Sultan, known locally as the mother of Emirati theatre artists, was given an award for her contribution to the Arab film and television industry and has now been tasked with archiving the UAE's entire theatrical work.

Sultan, a Sharjah resident, has worked in the industry for more than four decades and is one of the founding members of the Sharjah National Theatre.

"It's an honour to be recognised," she said. "It's also a responsibility because I have to work even harder."

Her first acclaimed role on stage was in the 1976 theatre production Haroon Al Rashid. "It was not easy to be an actress in my day," she said. "Things are different now, but there are still a few issues to combat."

Since Haroon Al Rashid, she has acted in numerous plays, television and radio series and the short film The Key, by Ahmad Al Zain.

"I want to thank young Arab filmmakers for including me in their projects," she said. "I've learnt to teach them and learn from them, too."

This year, the acclaimed actress will tackle what is arguably her biggest role to date.

The Ministry of Culture, Youth and Community Development has asked her to take the lead on a project to collect, archive and preserve the UAE's legacy of theatrical work.

She describes her task of theatrical preservation as "crucial" because drama is part of the essence of UAE culture.

"This is for the next generation," she said.

"The ministry has scripts, press clippings, photographs and recordings of the plays - old and new - so we want to collect them to create an archive that visitors and students can refer to."

One young filmmaker already inspired by Sultan's work is 22-year-old Fatima Musharbek. "I feel warm whenever I see her because she is an inspiration," she said.

Musharbek's documentary, Rabbit Hole, has been entered into the Student Documentary Short Competition at GFF. The 22-minute documentary examines the influence of mass media on Emirati teenagers and their identity.

"I explored how teenagers are copying celebrities like Tom Cruise and Justin Bieber and how, along the way, they have somehow lost their own identity. They are copying the way they dress and their attitude," said Musharbek.

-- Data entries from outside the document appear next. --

Approximate values from a learned model for real and hypothetical materials (not simulated directly):

[ML-r²SCAN] Ba3SrCa4O8 [Pa-3] (remark: without LO-TO splitting): highest Γ-point phonon frequency = 497 cm-1
[ML-r²SCAN+rVV10 with HSE06 band edges] V(110) on CaZrO3(001) (orthorhombic perovskite structure): n-type SBH = 0.9 eV
[ML-r²SCAN] monoclinic Dy2O3 [C2/m, monoclinic]: average electron effective mass = 1.1 m₀
[ML-r²SCAN] trigonal RuOs2Ir6Y2Ce4 (10-11) surface [P-31m, trigonal]: surface energy γ = 1.7 J/m²
[ML-r²SCAN+rVV10] triclinic Bi15AlO8F32 (01-1) surface [P1, triclinic]: surface energy γ = 0.5 J/m²
[ML-r²SCAN with HSE06's shift] melt-quenched amorphous Sn0.07Te0.44Se0.49 (remark: a learned potential made the glass; this method failed a lab check): estimated optical gap E_opt from Tauc extrapolation = 0.7 eV
[ML-r²SCAN with HSE06 band edges] hexagonal SiC [P6_3mc, hexagonal], B-on-Si substitution (remark: further charges may be stable): (0/−) charge transition level above the VBM = 0.3 eV
[ML-r²SCAN+rVV10] Ca(OH)2 [P-3m1], H and O on each other's sites, charge: 0: E_f (close antisite pair) = 4.6 eV
[ML-r²SCAN] triclinic CuY2ErO6 [P-1, triclinic], neutral vacancy on the O sublattice, oxygen-rich environment: defect formation energy = 2.2 eV
[ML-r²SCAN] cubic Zr [Im-3m, cubic], Ti as a dilute alloying solute: dissolution energy from the elemental solute = 0.3 eV
[ML-GGA-PBEsol] hexagonal SnInCa (11-24) surface [P6_3/mmc, hexagonal]: surface energy γ = 0.6 J/m²
[ML-r²SCAN] O-terminated diamond(001) with a Ni2Si overlayer: energy per unit interface area = -1.2 J/m²
[ML-r²SCAN+rVV10 with HSE06 band edges] rhombohedral Al3Ba3Sb5 [R-3c, rhombohedral], vacancy on the Sb sublattice, under the most favorable growth conditions for the defect (remark: further charges may be stable): energy of defect formation with the Fermi level at the gap centre = 1.7 eV
[ML-r²SCAN] Nd3Si2S8Br [C2/c]: heat of formation = -1.7 eV/atom
[ML-r²SCAN+rVV10] tetragonal C12H12Ag2N8Zn [P-42_1c, tetragonal]: hole effective mass = 5 m₀
[ML-r²SCAN+rVV10] 1L ZrSe2/NbS2 interface: Wad (unrelaxed) = 0.3 J/m²
[ML-r²SCAN] BaCr3Nb [P4/mmm]: heat of formation = 0.3 eV/atom
[ML-RPBE] tetragonal ZnRh2Au (001) surface [P4/mmm, tetragonal]: RPBE Ead(COOH) = -0.4 eV
[ML-r²SCAN+rVV10] film of CuBr(110) on Sr2Ta2O7(010) (remark: this method failed a lab check): work of separation per unit area = 0.5 J/m²
[ML-r²SCAN+rVV10 with HSE06 band edges] monolayer GeS on TiSe2 (remark: this method failed a lab check): n-type SBH = 2.1 eV
[ML-r²SCAN] orthorhombic Pd3CaAs [Imma, orthorhombic]: free-carrier plasma frequency = 3.3 eV
[ML-r²SCAN+rVV10] P63/mmc Ta2GaC(0001) on I4/mmm In(110) (remark: this method failed a lab check): work of separation per unit area = 3.0 J/m²
[ML-r²SCAN] CdGa6Hg3Bi2 [Imm2], (051) surface: work function = 4.1 eV
[ML-r²SCAN] orthorhombic SnP4O11 [Cmce, orthorhombic]: ion-clamped dielectric constant = 2.7
[ML-r²SCAN+rVV10] melt-quenched amorphous aluminum hafnium lanthanum oxynitride (Hf/(Al+Hf+La) = 0.2, La/(Al+Hf+La) = 0.1, N/(N+O) = 0.13) (remark: a learned potential made the glass): formation energy = -3.1 eV/atom
[ML-GW (G₀W₀@r²SCAN)] triclinic Sc2Lu4Ca3S12 [P1, triclinic]: estimated E_gap = 3.4 eV
[ML-r²SCAN with HSE06 band edges] orthorhombic LaSiBi3O8 [Imm2, orthorhombic], Sr-on-La substitution (remark: further charges may be stable): (+/0) charge transition level above the VBM = 0.3 eV
[ML-r²SCAN] tetragonal Zn3Y2Er (001) surface [P4/mmm, tetragonal]: work function = 3.7 eV
[ML-r²SCAN] orthorhombic Gd3GeO5N (221) surface [Cmc2_1, orthorhombic]: ionization potential (IP) = 4.9 eV
[ML-HSE] orthorhombic Ag2ErTbSe4 [Cmm2, orthorhombic], Zr-on-Tb substitution (remark: further charges may be stable; 4f levels left out): (+/0) charge transition level above the VBM = 1.2 eV
[ML-r²SCAN] cubic Pt2Ir3V14Mn21 (210) surface [Fm-3m, cubic]: surface energy γ = 2.3 J/m²
[ML-r²SCAN] trigonal SnBa2O3 [P-3, trigonal]: κL (avg., isotopically pure, 300 K, r2SCAN-BTE) = 1.4 W/m-K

"I believe everyone should have their own individual personality stemming from their culture and environment, but I do not force my ideals onto the audience." During filming, she approached fellow female students about their vision of beauty, and found it was often clouded by the images on glossy magazine covers.

"I showed magazine photos of celebrities and them without make-up because everyone knows no one is perfect. It's all an illusion," she said.

Fellow aspiring filmmaker Maysoon Al Ali is also competing in the Student Documentary Short Competition. Her 10-minute film, Nation and Tribes, focuses on integration between different religions in the Emirates - or the lack thereof. "It is a poetic documentary with no words," said the 21-year-old. "I went inside temples and churches for the first time to try and understand other religions that live among us.

"It was a challenge because they were a little reserved to allow me in the Hindu temple, for example, at first."

The documentary follows the rituals that take place between sunrise and sunset, profiling the various nationalities one can come across in a day.

"I learnt to have a better connection with others," she said of her filming experience.

The results of the GFF Student Documentary Short Competition are scheduled to be announced on Wednesday.